I think you can now begin to imagine why I am astounded when people consistently tell me that “there is no risk assessment” for professionals who, as part of their daily duties, may well be subjected to these kinds of risks every day.
An undeniable fact
It is shocking that some organisations are, knowingly, not completing sufficient risk assessments when putting their staff in environments where the risk of injury or harm is realistic. Here in the UK, the law is clear; The Health and Safety Executive Guidance on Personal Protective Equipment at Work Regulations 1992 states: ‘Where any uniform or clothing protects against a specific risk to health and safety, it will be subject to the regulations.’
It further states that: ‘The regulations apply to the provision of PPE [such as body armour] where staff are at risk from physical violence.”
Another part of the above regulations which is worth mentioning is that: ‘PPE should only be used where it provides additional protection from residual risk. It must be identified as required as part of a risk assessment. There may be certain jobs and workplaces that would require everyone to use a specific type of PPE.’
There is simply no ‘but’ or ‘if’ in this case. It is an undeniable fact that the appropriate PPE must be supplied for those facing identified risks, where de-escalation may have failed, where avoidance is not appropriate and where a residual risk remains.
PPE must be fit for purpose
When selecting PPE, you must establish that the type you are considering is indeed fit for purpose and you must think about the precise job itself and of course the risks for which protection is needed. This assessment is required to ensure that the employer (who, as we have established, must provide this by law), chooses the right PPE which is appropriate for the established risks involved and for the circumstances of its use.
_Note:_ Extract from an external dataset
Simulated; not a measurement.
{"material": "amorphous SiO₂/largely crystalline HfO₂ with an oxide layer of 75% Al and 25% Po", "family": "dipole layers between amorphous silica and largely crystalline hafnia", "design": {"dopant": "Po", "codopant": "Al", "share": 75}, "added_cations_1e14_per_cm2": {"Al": 5.44, "Po": 1.81}, "method": "Learned potentials made this structure. NEP89 quenched the two films, and PET-MAD relaxed them, and then, with every mass set to 25 u, melted the middle of the stack at 5000 K, held it at 3200 K for 4.5 ps, cooled it to 1400 K in 9 ps and then to 100 K, and relaxed it. r²SCAN at 500 eV (PAW, Γ point, dipole correction) then relaxed it for up to 12 steps, towards 0.12 eV/Å. Atoms tagged 0 stayed where the potentials put them, and those tagged 2 moved as one body. The undoped stacks' and crystalline oxides' values were calculated beforehand in the DFT code, with the same PAW files. A threshold shift is the vacuum step of a blank, which is the same stack with a layer of HfO₂, less this stack's.", "check_against_measurements": "This method missed its check: for six elements, differences between mean shifts were 0.32 V off, where 0.25 was allowed and predicting no change gives 0.44. That supports a large change's direction, and not its size. The other quantities are unchecked. Measured with Al alone, in other stacks: +40 mV for each 10¹⁴/cm² (Suarez-Segovia et al., IEEE Electron Device Letters), and +0.12 V for 0.56 nm of its oxide (Zheng et al., IEEE Transactions on Electron Devices, 2022). No measured shift was compared for Po.", "limits": "There is no silicon channel, gate metal or fixed charge, and the layer was put at the interface by hand. The potentials have no explicit long-range electrostatics. PET-MAD's energies favour large dipoles more than r²SCAN's do, so it probably exaggerates differences between layers. The slab's free faces can set its gap. The melt's height is fixed by an assumed volume for each oxide, which the added thickness mostly repeats.", "note": "This is one small glass. Its step scatters from glass to glass by 0.6 to 1.2 V, depending on the layer, so only the mean of many is a prediction. A state's shares are as the DFT code divides it among the atoms, and another division would give other shares.", "zero_of_the_shifts": "The blank only adds HfO₂ to HfO₂, which should shift nothing, yet its vacuum step lies 0.26 ± 0.05 V from that of the stack with no layer, for an unknown cause. So the zero of these shifts is unsure by about that much, and those from the blank were mostly more negative than the measured ones.", "threshold_shift_of_all_cells_V": {"mean": -0.368, "standard_error": 0.079, "cells": 126, "mean_from_the_stack_with_no_layer": -0.106}, "r2SCAN": {"vacuum_step_hafnia_less_silica_eV": -1.921, "slab_gap_eV": 3.476, "highest_filled_state_shares": {"O": 0.87, "Si": 0.02, "Hf": 0.01, "Al": 0.02, "Po": 0.08}, "lowest_empty_state_shares": {"O": 0.47, "Si": 0.02, "Hf": 0.01, "Al": 0.02, "Po": 0.48}, "threshold_shift_V": 0.57, "largest_force_left_eV_per_angstrom": 0.136, "dopants": {"Al": {"effective_coordination_number": 3.99, "oxygen_bond_angstrom": 1.77, "share_of_its_oxygens_on_Si": 0.24, "share_of_its_oxygens_on_Hf": 0.62}, "Po": {"effective_coordination_number": 4.09, "oxygen_bond_angstrom": 2.099, "share_of_its_oxygens_on_Si": 0.44, "share_of_its_oxygens_on_Hf": 0.22}}, "Si_O_Si_bridges": 43, "oxygens_on_one_Si": 10, "O_O_bonds": 0}, "structure_from_the_learned_potentials": {"cell_angstrom": [10.5, 10.5, 29.0], "elements": "O O O O Si O O Si O Si O Si O O O O O Si Si O O Si Si Si O Si O O O Si O O O Si Si O O O Si O Si O O Si O Si O O Si O O O O O Si O O O O O O Si O Si Si O O O Si O O Si O O Hf O O O O O Hf O Hf Hf O O O Hf Hf O Hf Hf O O Hf Hf O O O O O O O O O Hf O O Hf Hf O O O O O O O Hf O O O Hf Hf Hf O Hf Hf O O O Hf O O O Hf O O O Hf O Hf O Hf O Al O O Al O O O Al Al O O O O Al O O O O Po Po Al", "tags": "111010101100111010101010011111110101000001110000000000011001110011110001112212122212112122222111111122121221212212112121112111222212211221112122111111111111111111111", "positions_angstrom": [[2.856, 5.843, 11.78], [7.77, 8.243, 10.003], [9.684, 2.098, 12.316], [5.884, 2.443, 5.764], [0.707, 1.818, 11.851], [0.564, 1.267, 5.679], [7.074, 2.481, 12.446], [8.22, 1.629, 8.564], [8.986, 6.068, 9.544], [4.087, 5.482, 10.741], [4.979, 0.571, 7.53], [3.121, 4.092, 7.947], [3.936, 10.218, 12.06], [0.6, 9.364, 9.986], [1.201, 8.003, 12.169], [8.508, 2.124, 5.524], [9.345, 9.229, 11.925], [9.2, 8.319, 6.141], [1.643, 8.402, 9.222], [8.0, 7.351, 5.535], [5.525, 0.737, 10.198], [5.835, 0.018, 8.782], [8.113, 8.266, 11.581], [1.862, 1.843, 9.041], [3.276, 1.653, 5.895], [4.43, 7.979, 9.21], [8.333, 1.936, 10.112], [3.438, 4.817, 9.392], [0.212, 5.569, 11.606], [1.462, 6.568, 11.409], [8.484, 4.233, 11.306], [1.496, 6.905, 9.821], [7.012, 6.582, 7.812], [9.186, 5.618, 11.089], [3.934, 6.487, 6.434], [3.15, 8.902, 9.552], [9.583, 1.3, 7.761], [5.411, 6.386, 5.74], [4.66, 1.943, 6.714], [0.157, 7.94, 5.492], [6.974, 6.236, 6.211], [0.981, 0.231, 12.2], [3.139, 1.514, 9.997], [8.381, 2.644, 11.565], [1.915, 0.639, 7.95], [9.534, 1.0, 6.157], [1.792, 3.168, 8.079], [2.84, 7.321, 5.575], [8.152, 7.243, 8.772], [7.395, 0.229, 8.376], [2.162, 9.77, 5.689], [4.149, 7.168, 7.876], [7.429, 4.682, 5.893], [3.195, 5.057, 6.659], [1.643, 8.293, 6.072], [4.347, 2.244, 12.184], [4.774, 6.925, 10.369], [9.048, 9.944, 5.89], [7.467, 2.858, 7.806], [8.415, 6.724, 12.039], [5.251, 4.719, 11.52], [4.196, 1.001, 11.128], [4.41, 3.12, 7.803], [1.981, 0.748, 6.304], [1.98, 5.123, 16.472], [0.715, 1.992, 10.196], [5.645, 8.942, 8.878], [1.692, 2.767, 12.684], [7.337, 3.072, 6.198], [9.196, 7.953, 7.744], [1.437, 8.235, 7.669], [0.439, 9.348, 11.614], [4.796, 8.412, 14.4], [0.232, 8.559, 19.694], [2.122, 0.435, 23.08], [0.369, 6.834, 23.504], [4.008, 0.387, 19.596], [2.125, 9.682, 21.496], [7.238, 0.562, 19.533], [5.622, 9.689, 21.492], [9.121, 0.436, 23.078], [5.622, 7.162, 21.693], [9.021, 9.901, 19.38], [5.622, 0.439, 23.077], [9.059, 6.086, 17.736], [7.616, 7.626, 15.509], [5.622, 1.912, 21.687], [4.074, 1.853, 18.16], [7.373, 8.276, 21.976], [7.372, 4.393, 23.449], [5.621, 5.688, 23.081], [0.373, 3.021, 21.978], [3.873, 4.392, 23.453], [0.454, 3.399, 19.815], [7.174, 6.798, 17.467], [7.5, 2.066, 18.131], [7.595, 10.309, 15.45], [0.563, 5.952, 19.244], [2.576, 10.056, 14.617], [4.06, 2.838, 16.374], [0.372, 4.391, 23.449], [9.122, 7.157, 21.683], [0.399, 0.593, 19.472], [7.375, 6.836, 23.503], [7.36, 8.588, 19.917], [7.373, 3.026, 21.975], [2.122, 7.154, 21.69], [9.083, 0.802, 17.837], [3.871, 8.274, 21.98], [9.224, 4.763, 19.312], [7.372, 9.643, 23.451], [0.37, 9.641, 23.447], [7.475, 3.314, 19.874], [2.122, 1.904, 21.688], [3.702, 8.427, 19.77], [1.907, 8.769, 17.677], [3.87, 6.834, 23.508], [5.665, 4.59, 19.511], [9.123, 1.907, 21.688], [5.642, 0.557, 17.526], [3.714, 3.203, 19.732], [2.148, 4.714, 19.384], [3.871, 3.025, 21.978], [1.422, 10.158, 16.097], [3.024, 5.931, 17.517], [2.1, 9.932, 19.369], [2.121, 5.685, 23.082], [5.621, 4.44, 21.494], [3.871, 1.584, 23.504], [3.873, 9.643, 23.453], [0.29, 2.039, 17.951], [7.371, 1.586, 23.502], [9.119, 9.685, 21.493], [0.822, 6.218, 16.342], [5.694, 9.678, 19.308], [9.123, 4.434, 21.492], [0.372, 1.582, 23.507], [7.186, 5.805, 19.284], [0.123, 7.452, 17.748], [4.044, 5.794, 19.67], [9.122, 5.687, 23.075], [8.682, 8.59, 17.725], [0.373, 8.271, 21.975], [2.124, 4.433, 21.497], [3.927, 7.164, 18.517], [9.146, 3.34, 17.912], [2.292, 0.899, 17.794], [4.11, 9.969, 13.782], [5.704, 3.229, 18.09], [4.959, 0.779, 14.577], [6.87, 8.662, 12.566], [8.631, 9.122, 15.985], [5.651, 3.702, 16.057], [2.446, 4.55, 15.042], [5.474, 7.923, 17.989], [10.37, 8.892, 15.913], [0.547, 1.416, 16.078], [6.256, 0.809, 15.705], [1.625, 3.856, 17.546], [6.908, 2.423, 16.106], [6.164, 5.367, 16.548], [5.108, 3.774, 14.24], [3.174, 2.686, 14.307], [6.287, 7.24, 13.926], [5.624, 3.374, 12.548]]}, "structure_after_r2SCAN": {"cell_angstrom": [10.5, 10.5, 29.0], "elements": "O O O O Si O O Si O Si O Si O O O O O Si Si O O Si Si Si O Si O O O Si O O O Si Si O O O Si O Si O O Si O Si O O Si O O O O O Si O O O O O O Si O Si Si O O O Si O O Si O O Hf O O O O O Hf O Hf Hf O O O Hf Hf O Hf Hf O O Hf Hf O O O O O O O O O Hf O O Hf Hf O O O O O O O Hf O O O Hf Hf Hf O Hf Hf O O O Hf O O O Hf O O O Hf O Hf O Hf O Al O O Al O O O Al Al O O O O Al O O O O Po Po Al", "tags": "111010101100111010101010011111110101000001110000000000011001110011110001112212122212112122222111111122121221212212112121112111222212211221112122111111111111111111111", "positions_angstrom": [[2.804, 5.819, 11.782], [7.73, 8.221, 9.996], [9.61, 2.076, 12.292], [5.884, 2.443, 5.764], [0.587, 1.746, 11.739], [0.564, 1.267, 5.679], [7.014, 2.501, 12.476], [8.22, 1.629, 8.564], [8.993, 6.07, 9.535], [4.04, 5.482, 10.745], [4.979, 0.571, 7.53], [3.121, 4.092, 7.947], [3.741, 10.176, 11.888], [0.492, 9.273, 9.964], [1.112, 7.949, 12.144], [8.508, 2.124, 5.524], [9.247, 9.166, 11.955], [9.2, 8.319, 6.141], [1.592, 8.354, 9.223], [8.0, 7.351, 5.535], [5.513, 0.74, 10.196], [5.835, 0.018, 8.782], [8.025, 8.2, 11.58], [1.862, 1.843, 9.041], [3.276, 1.653, 5.895], [4.392, 7.978, 9.217], [8.267, 1.898, 10.123], [3.435, 4.807, 9.397], [0.162, 5.503, 11.597], [1.399, 6.514, 11.393], [8.422, 4.197, 11.24], [1.453, 6.848, 9.806], [7.012, 6.582, 7.812], [9.142, 5.577, 11.067], [3.934, 6.487, 6.434], [3.089, 8.863, 9.571], [9.583, 1.3, 7.761], [5.411, 6.386, 5.74], [4.66, 1.943, 6.714], [0.157, 7.94, 5.492], [6.974, 6.236, 6.211], [0.854, 0.18, 12.138], [3.137, 1.592, 9.972], [8.3, 2.627, 11.559], [1.915, 0.639, 7.95], [9.534, 1.0, 6.157], [1.792, 3.168, 8.079], [2.84, 7.321, 5.575], [8.152, 7.243, 8.772], [7.395, 0.229, 8.376], [2.162, 9.77, 5.689], [4.149, 7.168, 7.876], [7.429, 4.682, 5.893], [3.195, 5.057, 6.659], [1.643, 8.293, 6.072], [4.314, 2.199, 12.14], [4.733, 6.927, 10.394], [9.048, 9.944, 5.89], [7.467, 2.858, 7.806], [8.347, 6.658, 12.018], [5.193, 4.743, 11.583], [4.155, 0.978, 11.064], [4.41, 3.12, 7.803], [1.981, 0.748, 6.304], [1.524, 4.785, 16.1], [0.633, 1.902, 10.104], [5.602, 8.953, 8.915], [1.632, 2.7, 12.465], [7.337, 3.072, 6.198], [9.196, 7.953, 7.744], [1.437, 8.235, 7.669], [0.327, 9.278, 11.584], [4.444, 8.155, 14.063], [-0.191, 8.145, 19.335], [1.664, -0.008, 22.673], [-0.088, 6.391, 23.097], [3.53, -0.041, 19.257], [1.668, 9.239, 21.089], [6.839, 0.092, 19.187], [5.165, 9.246, 21.085], [8.663, -0.007, 22.671], [5.164, 6.719, 21.286], [8.66, 9.533, 19.002], [5.164, -0.004, 22.67], [8.603, 5.715, 17.433], [7.108, 7.228, 15.336], [5.164, 1.469, 21.28], [3.589, 1.433, 17.841], [6.915, 7.833, 21.569], [6.915, 3.95, 23.042], [5.164, 5.245, 22.674], [-0.084, 2.578, 21.571], [3.416, 3.95, 23.046], [0.024, 2.986, 19.416], [6.836, 6.659, 17.606], [7.123, 1.658, 17.837], [7.156, 9.938, 15.17], [0.136, 5.547, 18.871], [2.212, 9.727, 14.339], [3.644, 2.617, 16.183], [-0.086, 3.948, 23.042], [8.665, 6.714, 21.276], [-0.042, 0.197, 19.121], [6.917, 6.393, 23.096], [6.884, 8.053, 19.374], [6.915, 2.583, 21.568], [1.664, 6.711, 21.283], [8.692, 0.405, 17.468], [3.413, 7.831, 21.573], [8.83, 4.349, 18.961], [6.915, 9.2, 23.044], [-0.087, 9.198, 23.04], [7.106, 2.915, 19.489], [1.664, 1.461, 21.282], [3.197, 7.987, 19.381], [1.377, 8.406, 17.268], [3.412, 6.391, 23.101], [5.332, 4.252, 19.058], [8.666, 1.464, 21.282], [5.179, 0.124, 17.192], [3.152, 2.757, 19.348], [1.737, 4.313, 18.999], [3.414, 2.582, 21.571], [0.93, 9.788, 15.7], [2.474, 5.635, 17.183], [1.629, 9.505, 18.985], [1.664, 5.242, 22.675], [5.164, 3.997, 21.087], [3.414, 1.141, 23.097], [3.416, 9.2, 23.046], [-0.132, 1.668, 17.55], [6.913, 1.143, 23.095], [8.662, 9.242, 21.086], [0.306, 5.801, 15.917], [5.204, 9.316, 18.906], [8.665, 3.991, 21.085], [-0.086, 1.14, 23.1], [6.914, 5.436, 19.24], [-0.281, 7.017, 17.362], [3.643, 5.363, 19.268], [8.664, 5.244, 22.668], [8.356, 8.23, 17.372], [-0.085, 7.828, 21.568], [1.667, 3.99, 21.09], [3.499, 6.744, 18.141], [8.73, 2.954, 17.525], [1.818, 0.486, 17.415], [3.758, 9.725, 13.561], [5.269, 2.622, 17.958], [4.534, 0.554, 14.39], [6.734, 8.538, 12.516], [8.186, 8.706, 15.617], [5.268, 3.419, 16.017], [2.153, 4.323, 14.707], [4.96, 7.621, 17.611], [9.906, 8.506, 15.432], [0.117, 1.076, 15.679], [5.861, 0.474, 15.457], [1.169, 3.499, 17.132], [6.485, 2.095, 15.89], [5.648, 4.948, 16.963], [4.904, 3.696, 14.213], [2.992, 2.508, 14.076], [5.961, 7.039, 13.632], [5.542, 3.349, 12.562]]}, "run_times": ["melt and quench of 2 cells with the learned potential PET-MAD, 64 runs (165 atoms): 3,810 to 7,407 s each on 4 vCPUs (AMD EPYC).", "r²SCAN relaxation, 127 runs (165 atoms): 298 to 1,766 s each on 16 vCPUs (AMD EPYC, Intel Xeon).", "HSE06 single point, 4 runs (165 atoms): 636 to 881 s each on 16 vCPUs (AMD EPYC, Intel Xeon)."]}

Within the UK security sector specifically, one of the most discussed types of PPE is body armour. When considering the aforementioned points therefore, the employer must equally ensure that the most appropriate body armour is being issued to all frontline staff charged with professional responsibilities that expose them to particular risks. Such exposure includes being at risk of getting stabbed, facing aggressors with needles or being hit by intoxicated members of the public or anyone using physical force to avoid arrest or identification.
Most security professionals in the UK will understand that the most common threat is indeed the risk of blunt force attacks. Just ask yourself, how many colleagues do you know who have been shot, stabbed, punched, kicked or hit? This is of immense significance as the understanding of this fact will, or must, have a major impact on the selection of the most appropriate PPE; in this case, body armour with a high and certified level of blunt force protection can be deemed as the right choice.
The obligation to wear appropriate PPE within all EU member states is no different in context to the UK’s obligation to protect its own workforce.
The European Framework Directive on Safety and Health at Work (Directive 89/391 EEC), adopted in 1989 (which then had to be transferred into law by 1992), was a major achievement and subsequently improved health and safety at places of work significantly. Whilst this does ensure a minimum level of health and safety within Europe, it also permits all member states to establish more rigorous measures.
In addition, in 2004 the European Commission issued a statement specifically in terms of the essential requirement for suitable and appropriate PPE, such as body armour, along with the legal requirement for organisations to conduct risk assessments.
In Europe, there is no escaping the legal duty of care that we have to our employees. We must provide appropriate levels of protection and we must conduct an assessment to determine the threat, implement mitigation measures and establish and protect against the residual risk. For security professionals, body armour is often the only solution to mitigate that ever important residual risk which we sadly cannot eliminate.